Some will say this account is a justification or apology, a defense of some and an attack on others. It is meant to be factual, not polemical. In a decade of managing national security, many made mistakes, definitely including me. Many important steps were also taken in that decade as the result of the selfless sacrifice of thousands of those who serve the superpower and try daily to keep it on the path of principle and progress. I have tried to be fair in recounting what I know of both the mistakes and the service. I leave bottom-line assessments of blame and credit to the reader, with a caution that accurate assignments of responsibility are not easily done.
The close reader will note that many names recur throughout the book over a period of not just a decade, but more than two decades.
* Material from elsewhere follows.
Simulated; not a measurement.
{"formula": "WCo", "space_group": "P6_3/mmc", "property": "plasma frequency and Fermi velocity", "method": {"name": "r²SCAN", "program": "The DFT code and BoltzTraP2 26.3.1", "known_error": "In our tests on 28 metals, its plasma frequencies missed the measured ones by 13% in the median and were mostly too high, most of all in the magnets Fe and FeSn, at 1.7 and 2.6 times the measured."}, "notes": ["BoltzTraP2 interpolated the bands from 120 irreducible k-points. The sums over the Fermi surface are at 300 K, without spin–orbit coupling. The plasma frequency is Drude's, unscreened. All electrons are taken to have one mean free path λ, which isn't calculated. Correlations that make electrons heavier are left out.", "These are the figures of the magnetic order that is given, and can change much with that order.", "The remaining notes are on the crystal's structure and ground state.", "r²SCAN puts the magnetic metals Cr, Fe and Co too low in energy beside many of their compounds, so one that has been made can seem unstable, most of all where that element is among its competing phases."], "caution": "The crystal's structure or ground state is in some doubt; see the notes after the results.", "values": {"plasma_frequency_eV": 2.12, "rms_fermi_velocity_1e5_m_per_s": 2.18, "resistivity_times_mean_free_path_1e-16_ohm_m2": 25.5, "lowest_plasma_frequency_eV": 2.02, "highest_plasma_frequency_eV": 2.16, "resistivity_times_mean_free_path_along_best_axis_1e-16_ohm_m2": 25.3, "resistivity_times_mean_free_path_along_worst_axis_1e-16_ohm_m2": 26.0}, "structure": {"cell": {"a": 4.819, "c": 7.713}, "sites": [["W", "2a", 0, 0, 0], ["W", "4f", "1/3", "2/3", 0.0741], ["Co", "6h", 0.8249, 0.6498, 0.25]], "relaxed_in": "r²SCAN", "starting_structure": "a calculated one from the Open Quantum Materials Database"}, "ground_state": {"method": "r²SCAN", "program": "dft", "energy_above_hull_meV_per_atom": 137, "magnetic_order": "antiferromagnetic", "kind_of_order_is_decided_in_this_method": false}, "notes_on_the_results": {"notes": ["The plasma frequency is 2.16 eV in the ab plane and 2.02 along c, with a root mean square of 2.12. On their own k-mesh, these sums have 0.47 states per eV and atom at the Fermi level.", "The resistivity times λ is 25.3 × 10⁻¹⁶ Ω m² in the ab plane and 26.0 along c, with a harmonic mean of 25.5.", "The remaining notes are on the crystal's structure and ground state.", "Another structure of this formula, one built by analogy with a form of MoCo, in space group R-3m, lies 40 meV per atom below the crystal.", "The magnetic order is undecided, since the lowest states are too close to rank with confidence. DFT often gives a metal weak moments that the real one lacks, so this one's may not be real."]}, "run_times": {"this_property": ["r²SCAN single point with band energies, 3 runs (12 atoms, 700 k-points, spin-polarised): from 33 s (bands at 56 k-points) to 79 s (bands at 320 k-points) on 16 vCPUs (Intel Xeon), summing to 2.9 min.", "BoltzTraP2, band interpolation and Boltzmann transport, 2 runs (12 atoms, 20 bands): 4 s (56 irreducible k-points) and 5 s (120 irreducible k-points) on 4 vCPUs (AMD EPYC).", "Together these used 47 vCPU-minutes."]}}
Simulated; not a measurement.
{"formula": "K2NpPu2S6", "space_group": "C2/m", "property": "band gap", "method": {"name": "HSE06, without phonons or spin–orbit coupling", "program": "dft", "known_error": "We have no test on such magnets, and in our tests on four magnetic dioxides of actinides HSE06 missed the measured gap by 0.3 eV on average."}, "notes": ["Whether the gap is direct is judged in the zone of the magnetic cell, which is twice as large as the crystal's primitive cell and folds its bands.", "HSE06 with spin–orbit coupling isn't set up here for magnets.", "Spin–orbit coupling, which is left out, splits a partly filled f shell, and may change this gap markedly.", "The remaining notes are on the crystal's structure and ground state.", "A partly filled 5f shell has several states in r²SCAN, and a calculation can end in one that is up to 0.1 eV per atom above the lowest, with another gap and another ranking of the magnetic orders.", "The ground state's moments on neptunium and plutonium are the spins alone, without the orbital moments that spin–orbit coupling brings. The real moments on neptunium and plutonium, and their order, may be quite different, or they may vanish.", "r²SCAN puts the filled 5f levels of neptunium and plutonium too high and the empty ones too low, so the real gap may be much wider than r²SCAN's.", "The ground state's two gaps alone don't show whether spin–orbit coupling has inverted the bands.", "r²SCAN+rVV10 can choose the wrong magnetic order, or give one to a crystal that really has none."], "structure": {"cell": {"a": 7.058, "b": 12.266, "c": 7.684, "beta": 108}, "sites": [["K", "4g", 0, 0.1691, 0], ["Np", "2c", 0, 0, 0.5], ["Pu", "4h", 0, 0.3346, 0.5], ["S", "4i", 0.256, 0, 0.3], ["S", "8j", 0.2277, 0.1639, 0.6979]], "relaxed_in": "r²SCAN+rVV10", "starting_structure": "a calculated one from the Alexandria database"}, "values": {"band_gap_eV": 1.91, "gap_type": "indirect", "least_direct_gap_eV": 1.99, "band_gap_with_spin_orbit_eV": null}, "ground_state": {"method": "r²SCAN+rVV10", "program": "dft", "energy_above_hull_meV_per_atom": 20, "band_gap_eV": 0.58, "band_gap_with_spin_orbit_eV": 0.4, "magnetic_order": "antiferromagnetic"}, "run_times": {"this_property": ["HSE06 single point with band energies (22 atoms, 12 k-points, bands at 6 k-points, spin-polarised): 42 min on 16 vCPUs (Intel Xeon).", "HSE06 single point with band energies (22 atoms, 12 k-points, bands at 6 k-points, spin-polarised): 15 min on 32 vCPUs (Intel Xeon).", "PBEsol+U single point, 2 runs (22 atoms, 4 k-points, spin-polarised): 45 to 55 s each on 4 vCPUs (Intel Xeon).", "PBEsol+U search for the lowest filling of the orbitals (22 atoms, 4 k-points, spin-polarised, light settings): 12 min on 4 vCPUs (Intel Xeon).", "Together these used 20 vCPU-hours."]}}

That fact reflects the often unnoticed phenomenon that during the last five presidencies, many of the behind-the-scenes national security midlevel managers have been constant, people such as Charlie Allen, Randy Beers, Wendy Chamberlin, Michael Sheehan, Robert Gelbard, Elizabeth Verville, Steven Simon, Lisa Gordon-Hagerty, and Roger Cressey. When things worked, it was because they were listened to and allowed to implement their sound advice. Working closely with them were an even less noticed cadre of administrative assistants, such as the stalwart Beverly Roundtree, who has kept me in line and on time for the last fifteen years of our twenty-five-year association and friendship.
No one has a thirty-year run in national security in Washington, including ten years in the White House, without a great deal of help and support. In my case that help has come from Republicans, Democrats, and independents, from Members of Congress, journalists, partners in foreign governments, extraordinary colleagues, mentors and mentees, and a long list of very tolerant and long-suffering bosses. Since some will not want to be named, I will spare them all specific mention here. They know who they are, and so do I. Many thanks. Thanks too to Bruce Nichols of Free Press and to Len Sherman, without whom I would not have been able to produce a readable book.
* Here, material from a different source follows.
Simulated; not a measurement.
{"formula": "Hf2Co2In", "space_group": "P4/mbm", "property": "magnetic moments under pressure", "method": {"name": "r²SCAN, from cells of slightly less and more volume with the shape and atoms relaxed, at 0 K", "program": "dft", "known_error": "In our tests of r²SCAN on three strongly magnetic metals, the net moment's fall with pressure was within 12% of the measured one in two of them, but three times too small in YFe₂, and in 29 crystals whose d ln m/d ln V was 1 or more, another meta-GGA found no magnetic order in half, and typically differed by a factor of two in the rest."}, "notes": ["The values leave out spin–orbit coupling.", "The remaining notes are on the crystal's structure and ground state.", "r²SCAN puts the magnetic metals Cr, Fe and Co too low in energy beside many of their compounds, so one that has been made can seem unstable, most of all where that element is among its competing phases.", "r²SCAN can give a metal moments that are too large, or that the real one lacks, and can choose the wrong order."], "structure": {"cell": {"a": 7.177, "c": 3.298}, "sites": [["Hf", "4g", 0.1699, 0.6699, 0], ["Co", "4h", 0.3809, 0.8809, 0.5], ["In", "2b", 0, 0, 0.5]], "relaxed_in": "r²SCAN", "starting_structure": "a calculated one from the Open Quantum Materials Database"}, "values": {"log_moment_slope_with_log_volume": 1.34, "hydrostatic_bulk_modulus_GPa": 130}, "ground_state": {"method": "r²SCAN", "program": "dft", "energy_above_hull_meV_per_atom": 37, "magnetic_order": "antiferromagnetic"}, "notes_on_the_results": {"notes": ["With 2% less and more volume (steps of 0.02 in ln V), and the shape and atoms relaxed, in the same magnetic order, the pressure changes by +2.70 and −2.50 GPa, which is a bulk modulus of 130 GPa. Each 1% of volume changes a by 0.30% and c by 0.40%.", "The integral of the spin density's size, which is 0.67 μB per atom, changes by −2.74% when squeezed and by +2.60% when stretched, so d ln m/d ln V is 1.34."]}, "run_times": {"this_property": ["r²SCAN relaxation in a fixed cell, 5 runs (10 atoms, 500 k-points, spin-polarised): from 21 s (1 step) to 59 s (3 steps) on 16 vCPUs, summing to 3.3 min."]}}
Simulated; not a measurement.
{"formula": "ZrTiS4", "space_group": "P2/m", "property": "effective masses", "method": {"name": "r²SCAN+rVV10 without spin–orbit coupling or phonons, as the bare bands' conductivity masses, averaged over each edge's carriers at 300 K", "program": "The DFT code and BoltzTraP2 26.3.1"}, "notes": ["The layers lie in the ab plane.", "A carrier's mass is the harmonic mean over directions.", "The distance to the next band is the least at one k-point, among the states within 0.1 eV of the edge.", "Coordinates of k are in the reciprocal axes of the conventional cell."], "caution": "Some of these results are doubtful; see the notes after them.", "values": {"electron_mass_mₑ": 0.78, "electron_masses_by_direction_mₑ": {"at 6° from the normal to the bc plane": 0.55, "along b": 0.61, "at 6° from c": 2.4}, "electron_mass_within_layers_mₑ": 0.58, "electron_density_of_states_mass_mₑ": 0.97, "effective_density_of_conduction_states_at_300_K_per_cm3": 2.4e+19, "conduction_bottom_at": "zone-boundary point k = (0.5, 0.5, −0.5)", "distance_to_the_next_conduction_band_eV": 0.15, "hole_mass_mₑ": 0.67, "hole_masses_by_direction_mₑ": {"along c": 0.27, "along b": 2.5, "along a": 2.5}, "hole_mass_within_layers_mₑ": 2.5, "hole_density_of_states_mass_mₑ": 2.6, "effective_density_of_valence_states_at_300_K_per_cm3": 1.1e+20, "valence_top_at": "near k = (0.13, 0.03, 0)", "distance_to_the_next_valence_band_eV": 0.01}, "structure": {"cell": {"a": 6.149, "b": 3.549, "c": 5.79, "beta": 90.11}, "sites": [["Zr", "1a", 0, 0, 0], ["Ti", "1e", 0.5, 0.5, 0], ["S", "2m", 0.3467, 0, 0.2418], ["S", "2n", 0.1799, 0.5, 0.7504]], "relaxed_in": "r²SCAN+rVV10", "starting_structure": "a calculated one from the Alexandria database"}, "ground_state": {"method": "r²SCAN+rVV10", "program": "dft", "energy_above_hull_meV_per_atom": 23, "magnetic_order": "none"}, "notes_on_the_results": {"notes": ["The gap of these bands, 0.51 eV, is well under HSE06's with spin–orbit coupling, 1.04, so a light band's mass is probably too light.", "The remaining notes are on the crystal's structure and ground state.", "At its size, the gap in r²SCAN+rVV10 is typically 20 to 40% too narrow, by our tests, and can be under half the real one."], "on_the_method": {"known_error": "These bands' gap is far from HSE06's, which our tests don't cover, and a light band's mass can then be off by a factor of two or more."}}, "run_times": {"this_property": ["r²SCAN+rVV10 single point with band energies, 2 runs (6 atoms, 168 k-points): 7 s (bands at 1 k-point) and 12 s (bands at 117 k-points) on 4 vCPUs (AMD EPYC).", "r²SCAN+rVV10 single point with band energies, 4 runs (6 atoms, 168 k-points): from 8 s (bands at 278 k-points) to 8 s (bands at 320 k-points) on 16 vCPUs (AMD EPYC), summing to 32 s.", "BoltzTraP2, band interpolation and Boltzmann transport (6 atoms, 5 bands, 614 irreducible k-points): 7 s on 4 vCPUs (AMD EPYC).", "Together these used 10 vCPU-minutes."]}}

In the 1700s a small group of extraordinary Americans created the Constitution that governs this country. In it, they dictated an oath that the President of the United States should swear. Forty-three Americans have done so since. Scores of millions of Americans have sworn a very similar oath upon becoming citizens, or joining the armed forces, becoming FBI agents, CIA officers, or federal bureaucrats.
All of the above-mentioned groups have sworn to protect that very Constitution "against all enemies." In this era of threat and change, we must all renew our pledge to protect that Constitution against the foreign enemies that would inflict terrorism against our nation and its people. That mission should be our first calling, not unnecessary wars to test personal theories or expiate personal guilt or revenge. We must also defend the Constitution against those who would use the terrorist threat to assault the liberties the Constitution enshrines. Those liberties are under assault and, if there is another major, successful terrorist attack in this country there will be further assaults on our rights and civil liberties. Thus, it is essential that we prevent further attacks and that we protect the Constitution... against all enemies.